*Task directions*. Search each line below for "total", then return the lines where it appears.

** Opening Records provided block **

{"compound": "adsorbed C atom on C-precovered Mo(321), precoverage 9.0 × 10¹⁴ cm⁻²", "system": "1.11 nm² cell", "method": "rev-vdW-DF2", "remark": "the surface itself rearranges; the layer rearranges into a higher form than its reference, and a lower one may exist; the search may have missed a lower arrangement of the layer; may include a further rebuilding of the surface", "q_Bader(ads) [e]": -1.32, "ΔΦ_ads [eV]": 0.11, "highest unscaled harmonic adsorbate frequency ω_max [cm-1]": 724}
{"compound": "cyclo[C(C(CH3)2)CHCHC(CH3)CHCH] adsorbate on the (10-11) surface of ruthenium", "method": "rev-vdW-DF2", "q_Bader(ads) [e]": -0.51, "ΔWF on adsorption, 1.59 nm² per adsorbate [eV]": -0.85, "highest unscaled harmonic adsorbate frequency ω_max [cm-1]": 3055}
{"compound": "CF3COOH adsorbed on monolayer MoS2 (freestanding)", "system": "coverage 0.72 per nm², intact", "method": "r²SCAN+rVV10", "total Bader charge summed over the adsorbate atoms, net of nuclear charge [e]": -0.03, "change in vacuum level on adsorption [eV]": 0.12}
{"compound": "cyclo-CCCH2CH2CCCH2CH adsorbed on Ir(111)", "method": "rev-vdW-DF2", "q_Bader(ads) [e]": -0.56, "ΔWF on adsorption, 1.03 nm² per adsorbate [eV]": -1.23, "highest unscaled harmonic adsorbate frequency ω_max [cm-1]": 2996}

Computed values

We ran r2SCAN ΔSCF on r2SCAN+rVV10 geometries on a surface Ru atom (bonded to 9 Ru, and to O of the adsorbate; 0.1 Å above the adsorbate-free surface's top heavy atom) beside intact adsorbed SiMe3(OEt) on bare Ru(0001) (coverage 0.99 per nm²) (remark: its lab check passed, but had no case like this; at best metastable, as a reacted form is lower) and found that its Ru 3d5/2 core-level binding energy relative to EF (calibrated against one experimental peak) is 279.75 eV, its Ru 3d5/2 core-level shift with respect to the substrate line is -0.25 eV, its ΔBE_initial(Ru 3d5/2) vs. substrate peak is -0.17 eV and its final-state relaxation term in BE(Ru 3d5/2) − BE(substrate Ru 3d5/2) is -0.08 eV. When a surface Ru atom (bonded to 6 Al and 4 Ru, and to O of the adsorbate; level with the adsorbate-free surface's top heavy atom) beside intact adsorbed HCOOH on clean (110)-oriented RuAl surface (adsorbate coverage of 1.00 per nm²) is calculated with RPBE ΔSCF on r2SCAN+rVV10 geometries (remark: its lab check passed, but had no case like this; its calibration, in a metal, may not carry over; at best metastable, as a reacted form is lower), the Ru 3d5/2 core-level binding energy relative to EF (calibrated against one experimental peak) is 278.69 eV.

Crystal; Symmetry; Method; Result
half-Heusler ZrPdGe; F-43m; evGW0@r2SCAN; "calculated widest gap near the Fermi level 1.048 eV; calculated gap between filled and empty levels 1.048 eV"
LaTiPt2Zn; I-4m2, no. 119; MACE-MPA-0 (machine-learned potential); "elastic constant C44 24.76 GPa; Poisson's ratio (Hill average) 0.396"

First-principles data

CsCaH3 in Pm-3m (+2% biaxial strain in the (111) plane, other dimensions held) was studied in GW (G0W0 from PBE), where its computed E$_g$ equals 5.40 eV.

Within PET-OMat-S (machine-learned potential), Pb5Ge11 in P3m1 (+3% biaxial strain in the (0001) plane) is found to have a ΔE vs. the undeformed cell of 14.60 meV atom⁻¹ and a mean in-plane stress σ$_∥$ (positive = tensile) of 2.535 GPa.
We ran detailed balance with unit sticking on optB88-vdW//rev-vdW-DF2 on BH3/Mo(111) (remark: the same calculation in rev-vdW-DF2 missed its lab check on binding energies) and found that its base-10 logarithm of the desorption rate constant in s⁻¹ at 200 °C is -11.3, its base-10 logarithm of the desorption rate constant in s⁻¹ at 300 °C is -6.4 and its base-10 logarithm of the desorption rate constant in s⁻¹ at 400 °C is -3.0.
We ran rev-vdW-DF2 on *AlHF → *AlF + *H on Al3Ta(110) (Al-terminated) (remark: this method puts whole depositions too far uphill) and found that its ΔE of reaction with adsorbates at infinite separation is 0.71 eV.
When gaseous Ru(CO)3 (name: tricarbonylruthenium) is calculated with ωB97M-V//ωB97X-D3(BJ) (remark: not checked against measurements; unsure, as CCSD(T) disagrees), the first adiabatic ionization energy is 7.16 eV.
When the gas-phase reaction WF6 + Si(OOH)(OSiH3)3 → W(OOSi(OSiH3)3)F5 + HF (second reactant: a molecular model of a hydroperoxide; surface modeled: silica) is calculated with ωB97X-D3(BJ), the W–F bond distance (reacting bond, first reactant) is 1.84 Å, the Mayer bond order of the first reactant's reacting tungsten–fluorine bond is 1.09, the Hirshfeld charge of W in the first reactant is 0.99 e, the H–O bond length (reacting bond, second reactant) is 0.97 Å and the MBO(H–O) for the reacting bond in the second reactant is 0.96.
DFT results

formula & symmetry & case & measured & functional & remark & result \\
\hline
W3NbS8 & Pmm2 & neutral vacancy on the W sublattice (site 2 of 3), 24-atom supercell & - & r2SCAN+D3(BJ) & - & mean outward shift of the defect site's first shell of neighbours 0.040 Å; largest shift of a host atom 0.113 Å \\
TaTiGe2 & Amm2 & (010) face, 9.0 Å thick layer & - & GGA-PBEsol & - & computed band gap 0.00 eV \\
Co & Fm-3m & (110) surface, 6.1 Å film & bulk Co (A1, Fm-3m): band gap = 0 eV (metallic, no gap) & LDA & - & computed band gap 0.00 eV \\
rock-salt SnSe & - & - & volume = 27.27 Å³/atom (diffraction) & GGA-PBEsol & - & volume 26.2 Å³ per atom \\
W4SSe7 & Cm & nanosheet, 1L & - & r2SCAN+D3(BJ) & - & hole mass (harmonic mean over directions) 0.419 m_e \\
FeAl & Pm-3m & (110) surface, 8.1 Å film & - & GGA-PBE & - & surface energy 1.89 J/m² \\
PbTe & Fm-3m & (110) face, 18.1 Å thick layer & PbTe (Fm-3m): ionisation energy = 5 eV (photoemission threshold) & RPBE & - & ionization potential 4.34 eV \\
MoCr3B4 & Amm2 & W substituting for Cr (site 2 of 2), 16.7% W & - & GGA-PBE & - & density of states within about 0.4 eV of the Fermi level 0.605 states/eV per atom \\
B1 YAs & - & - & formation enthalpy = -77.4 kcal/mol (NaCl structure) & SevenNet-l3i5 (machine-learned potential) & - & formation energy -1.56 eV per atom \\
Zr2Hf3C5 & R-3m & - & - & GGA-PBEsol & - & formation energy -0.99 eV per atom \\
GaInCdS4 & Ama2 & - & - & r2SCAN+D3(BJ) & doubtful: it includes the strain energy of another functional's geometry & energy of mixing from CdIn2S4 and CdGa2S4 in the Ama2 structure -19.62 meV/atom \\
ReNaO4 & C2/c & neutral vacancy on the Na sublattice, 24-atom simulation cell, with respect to the elemental phases & - & GGA-PBEsol & doubtful: it relaxed to a cell whose proportions differ from the given one's by over 8% & formation energy 5.66 eV \\
HfTi2CN2 & Imm2 & (010) face, 8.7 Å thick layer & - & GGA-PBEsol & - & density of states within about 0.2 eV of the Fermi level 0.280 states/eV per atom \\
TaNbCN & R3m & - & - & GGA-PBEsol & - & lattice constant a 3.123 Å; lattice constant c 15.36 Å \\
BN & P-6m2 & - & - & vdW-DF-cx & doubtful & hole mass (harmonic mean over directions) 0.910 m_e \\
Si2GeSn & P3m1 & (11-20) face, film thickness: 6.1 Å, termination: H & - & GGA-PBEsol & - & electron affinity 3.29 eV \\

{"compound": "ordered PbHgSe0.5Te1.5", "space_group": "Cm", "method": "PBE", "ΔH_f [eV/atom]": -0.26}
{"compound": "Zr2FeNi3", "space_group": "R-3m", "method": "PET-OMat-S (machine-learned potential)", "frequency of the lowest Γ-point optical mode (negative values denote imaginary frequencies) [cm^-1]": 97.33}
{"compound": "MoCrSi2", "space_group": "P21", "system": "+1.6% isotropic strain within the (100) plane", "method": "CHGNet 0.3.0 (machine-learned potential)", "strain-induced change in total energy [meV per atom]": 2.754, "average in-plane normal stress (+ tensile, − compressive) [GPa]": 1.993}
{"compound": "ZrTiTaN3", "space_group": "P-3m1", "system": "P-3m1 order with 0% unlike pairs", "method": "PBE", "average DOS within approximately ±0.4 eV of the Fermi level [states/eV per atom]": 0.399}
{"compound": "BaPbSi2O6", "space_group": "Amm2", "method": "PBEsol", "remark": "doubtful", "hole effective mass m_h* harmonically averaged over directions [mₑ]": 1.077}
{"compound": "ordered W0.5Mo0.5SSe", "space_group": "Pm", "system": "+1.5% isotropic strain within the (001) plane", "method": "PBE+D3(BJ)", "cell volume per atom [Å^3/atom]": 19.0}
{"compound": "B2 KBr", "system": "external pressure of 2 GPa", "method": "PBEsol", "computed minimum vertical band gap [eV]": 4.599, "observed": "KBr (Fm-3m) at ambient pressure: band gap = 7.5 eV"}
{"compound": "WMo", "space_group": "Cmmm", "method": "PBEsol", "average DOS within approximately ±0.2 eV of the Fermi level [states/eV per atom]": 0.536, "average v_F [10⁵ m/s]": 7.743}
{"compound": "rocksalt SnSb", "space_group": "Fm-3m", "system": "ε_[001] = -0.5%, uniaxial", "method": "r2SCAN", "theoretical density [g/cm^3]": 6.928, "average distance from each atom to its closest neighbor [angstrom]": 3.054, "distance from antimony to the closest atom in its first coordination shell [angstrom]": 3.054, "distance from antimony to the furthest atom in its first coordination sphere [angstrom]": 3.072, "strain averaged over the two transverse directions [%]": 0.071, "observed": "unstrained SnSb (B1, Fm-3m): density = 6.94 g/cm³"}
{"compound": "SnWO5", "space_group": "Pm", "system": "+1.2% uniaxial strain along [001]", "method": "HSE06@PBE", "computed band gap [eV]": 2.08}
{"compound": "ordered Cd0.5Hg0.5Te", "space_group": "P3m1", "method": "TPSS", "computed band gap [eV]": 0.00}
{"compound": "SnSSe", "space_group": "P-6m2", "method": "LDA", "average DOS within approximately ±0.2 eV of the Fermi level [states/eV per atom]": 0.425}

** Closing Records provided block **

*Answer area*.
{"compound": "CF3COOH adsorbed on monolayer MoS2 (freestanding)", "system": "coverage 0.72 per nm², intact", "method": "r²SCAN+rVV10", "total Bader charge summed over the adsorbate atoms, net of nuclear charge [e]": -0.03, "change in vacuum level on adsorption [eV]": 0.12}
{"compound": "MoCrSi2", "space_group": "P21", "system": "+1.6% isotropic strain within the (100) plane", "method": "CHGNet 0.3.0 (machine-learned potential)", "strain-induced change in total energy [meV per atom]": 2.754, "average in-plane normal stress (+ tensile, − compressive) [GPa]": 1.993}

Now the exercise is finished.